Something else I have picked up from D’s response is the potential for confusion about how the work sits in the light of how I have labelled or referred to work- like ‘the group of eight’ with the 3 older willow sculptures. I think many of these titles have come about in the evolution of the work, but I can see, particularly in the light of having a new group of works relating to ‘Plantation’ and 18 varieties of willow, I perhaps need to think more carefully about how I label and refer to work as I go forward.
D has acknowledged that my contextual research is much more evident now and relevant, going beyond simple commentary by linking it to my own work, which is good. I shall continue with this, including the suggested viewing. D. has added a reminder about making sure I document the exhibition well and collecting feedback from various sources- this will be my focus over the coming weeks.
It seems like a long time ago I submitted material to help publicise the exhibition, but some has now started to appear in these magazines-
The Leveller, which is a local free newspaper for Langport and the surrounding area.
The Evolver, which is a free magazine that covers the visual and performing arts across Wessex, and includes a number of major centres that include Bristol, Bath, Bournemouth Salisbury and Exeter.
O’Doherty’s piece seems to chart a period in arts history where there was a malaise felt through the way art often seemed to be smothered by an institution and where the visitor was often forced to contemplate not the art but the gallery itself- it had in some respects become a motif in itself, and on occasions the empty galley was the exhibit. Artist, Daniel Burren, who was sensitive to the politics of the gallery space and had some understanding of the impacts of the, then, current socialization, asked- ‘How can the artist contest society? When his art, all art, belongs objectively to that society?’

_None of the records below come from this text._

DFT results

Calculations on CsH (Pm-3m) with GW (G0W0@PBE) yield a theoretical minimum direct band gap of 4.453 eV. In experiments on CsH (Fm-3m), the band gap is 4.4 eV (at zero pressure).
With DFT-HSE06, we obtain for Rb4CuAu3O8 (Cm) (at 1.5 GPa) (remark: doubtful: two programs disagree under PBEsol) a theoretical minimum direct band gap of 2.463 eV.
With DFT-HSE06, we obtain for B2 SrSe a theoretical minimum direct band gap of 2.181 eV and a directional harmonic mean hole mass ⟨1/mh*⟩⁻¹ of 0.348 m₀. In the lab, SrSe (NaCl type, Fm-3m) shows a smallest direct gap of 4.47 eV (single crystal, 2 K, direct gap at X point).
With HSEsol, we obtain for tetragonal AgGaS2 (+2% uniaxial strain parallel to [100]) a theoretical minimum direct band gap of 2.131 eV. Experiment gives unstrained AgGaS2 (I-42d) a band gap of 2.62 eV (298 K).
Calculations on C5H7N11O6 (No. 2) (under an applied pressure of 2 GPa) with HSE06+D3(BJ) yield a theoretical minimum direct band gap of 3.062 eV.
Calculations on Pb3Hg2Sn3S8 (No. 8) with B1WC (remark: doubtful) yield a theoretical minimum direct band gap of 0.682 eV.
Calculations on CsBiSSe (R3m) (-0.8% biaxial strain in the (0001) plane) with DD-r2SCANH yield a theoretical minimum direct band gap of 2.538 eV.
Calculations on CsRbCa2Bi2 (No. 99) with WC yield a theoretical minimum direct band gap of 1.023 eV.
With HSE06+D3(BJ), we obtain for Zr2PtS4Se2 (Cm) a theoretical minimum direct band gap of 1.611 eV.
With DFT-HSE06, we obtain for a sheet of CdI2 a theoretical minimum direct band gap of 3.688 eV.
Calculations on wakefieldite (YVO4) with DD-RSH-CAM yield a theoretical minimum direct band gap of 6.102 eV. As measured, YVO4 (I41/amd) has an optical gap of 4.0 eV (absorption edge, approximate).
Calculations on GeCl3 (No. 148) (under an applied pressure of 2 GPa) with evGW0@r2SCAN yield a theoretical minimum direct band gap of 6.915 eV and a median optical transition energy of 12.23 eV.
With DFT-HSE06, we obtain for ordered InTe0.5S0.5 (No. 46) a theoretical minimum direct band gap of 0.372 eV.
Calculations on C13H11Br2N2Sb (No. 8) with r2SCAN+D3(BJ) yield a theoretical minimum direct band gap of 2.305 eV.
With DD-r2SCANH, we obtain for CaV2O6 (C2/m) (-1.5% uniaxial strain along [010]) a theoretical minimum direct band gap of 5.538 eV.
With DFT-HSE06, we obtain for Zn3PbHg2S6 (No. 1) a theoretical minimum direct band gap of 2.124 eV, a polycrystalline shear modulus in the Voigt-Reuss-Hill approximation of 16.40 GPa, a Hill Young's modulus EH of 45.08 GPa, a Voigt-Reuss-Hill Poisson ratio ν_VRH of 0.374, a longitudinal wave speed cL in a polycrystal of 3.764 km s⁻¹ and a polycrystalline transverse sound velocity of 1.688 km s⁻¹.
Calculations on ordered ZnSe0.5S0.5 (No. 26) with GW (G0W0@PBEsol) yield a theoretical minimum direct band gap of 2.663 eV and a median optical transition energy of 6.836 eV.
With LDA (VWN), we obtain for Cs4Au2PBi (No. 38) a theoretical minimum direct band gap of 0.727 eV.
With DFT-HSE06, we obtain for SrCaCu4O6 (No. 11) a theoretical minimum direct band gap of 0.597 eV.
Calculations on Cd3BaO4 (No. 65) with LAK yield a theoretical minimum direct band gap of 0.771 eV.
With DFT-HSE06, we obtain for Zn2OCl2 (No. 70) (+1% uniaxial strain parallel to [001]) a theoretical minimum direct band gap of 3.946 eV, a directional harmonic mean hole mass ⟨1/mh*⟩⁻¹ of 1.316 m₀, a strain energy of 0.385 meV atom⁻¹ and a uniaxial tensile stress (negative in compression) of 0.829 GPa.
With GW (G0W0@r2SCAN), we obtain for PbSnS2 (No. 38) (+2% equibiaxial strain in (001)) (remark: doubtful: the k-points may have missed a band edge, or a crossing of bands) a theoretical minimum direct band gap of 1.550 eV.
Calculations on Rb2InBiBr6 (No. 146) with PBE0 yield a theoretical minimum direct band gap of 2.925 eV.
Calculations on PbZrO3 (No. 99) (fixed PbSnO3 cell) with WC yield a theoretical minimum direct band gap of 2.440 eV.
With DFT-PBEsol, we obtain for AgLiWO4 (No. 82) a theoretical minimum direct band gap of 3.136 eV.
Calculations on PdTe2Br6 (No. 2) with DFT (LDA) yield a theoretical minimum direct band gap of 1.411 eV.
Calculations on Mg2Hf2Pt4SbAs3 (C2) (-2.4% biaxial strain in the (001) plane, other dimensions held) with revM06 (remark: doubtful) yield a theoretical minimum direct band gap of 0.974 eV.
Calculations on CsYHgSe3 (No. 63) (-0.75% uniaxial strain parallel to [010]) with TASK yield a theoretical minimum direct band gap of 2.487 eV. In experiments on unstrained CsYHgSe3 (Cmcm), the band gap is 2.54 eV (single crystal, (001) face, single-crystal optical absorption).
Calculations on Ba2Sr2Se3Te (No. 47) ((001) plane strained biaxially by +2%, remaining dimensions unchanged) with DFT-HSE06 yield a theoretical minimum direct band gap of 2.740 eV, a strain energy of 7.606 meV atom⁻¹ and an average in-plane normal stress (+ tensile, − compressive) of 1.663 GPa.
Calculations on KBaP (No. 216) with QSGW yield a theoretical minimum direct band gap of 2.566 eV.
Calculations on Ti6Ga2Se (No. 225) with DFT-r2SCAN yield a theoretical minimum direct band gap of 0.218 eV.
Calculations on AuPSe2 (Pm) with HSE06+D3(BJ) yield a theoretical minimum direct band gap of 0.792 eV.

Indeed it seems that much of this time was dominated by how an artist could find another audience, or context in which his or her work could be viewed for itself, without external societal factors coming to dominate. The answer came in the form of- site-specific, temporary, non-purchasable, outside the museum, directed towards a non-art audience, retreating from object to idea.
The various ‘gestures’ charted were ways to emphasize ideas and emotions that could be perceived in many ways. O’Doherty suggests that to have effect the ‘gesture’ short term impact must ‘snare attention’, as often has only been over time that the full content would be perceived, and that it must relate to an existing body of accepted ideas, whilst placing itself outside of them.
It almost seems to me that O’Doherty is describing how artists through this period were trying to negotiate the fine line between insider and outsider, trying to find the place where their work could maintain its integrity. I can see also how this might have impacted on artists desire to have more control over where, and how and for whom their work would be shown, eschewing the powers that be of major institutions/museums, and in part explaining the rise of the artist/curator.
O’Doherty, B (2000) Inside the White Cube: the Ideology of the Gallery space, Berkley/ Los Angeles: University of California Press, Chapter 5: the Gallery as Gesture.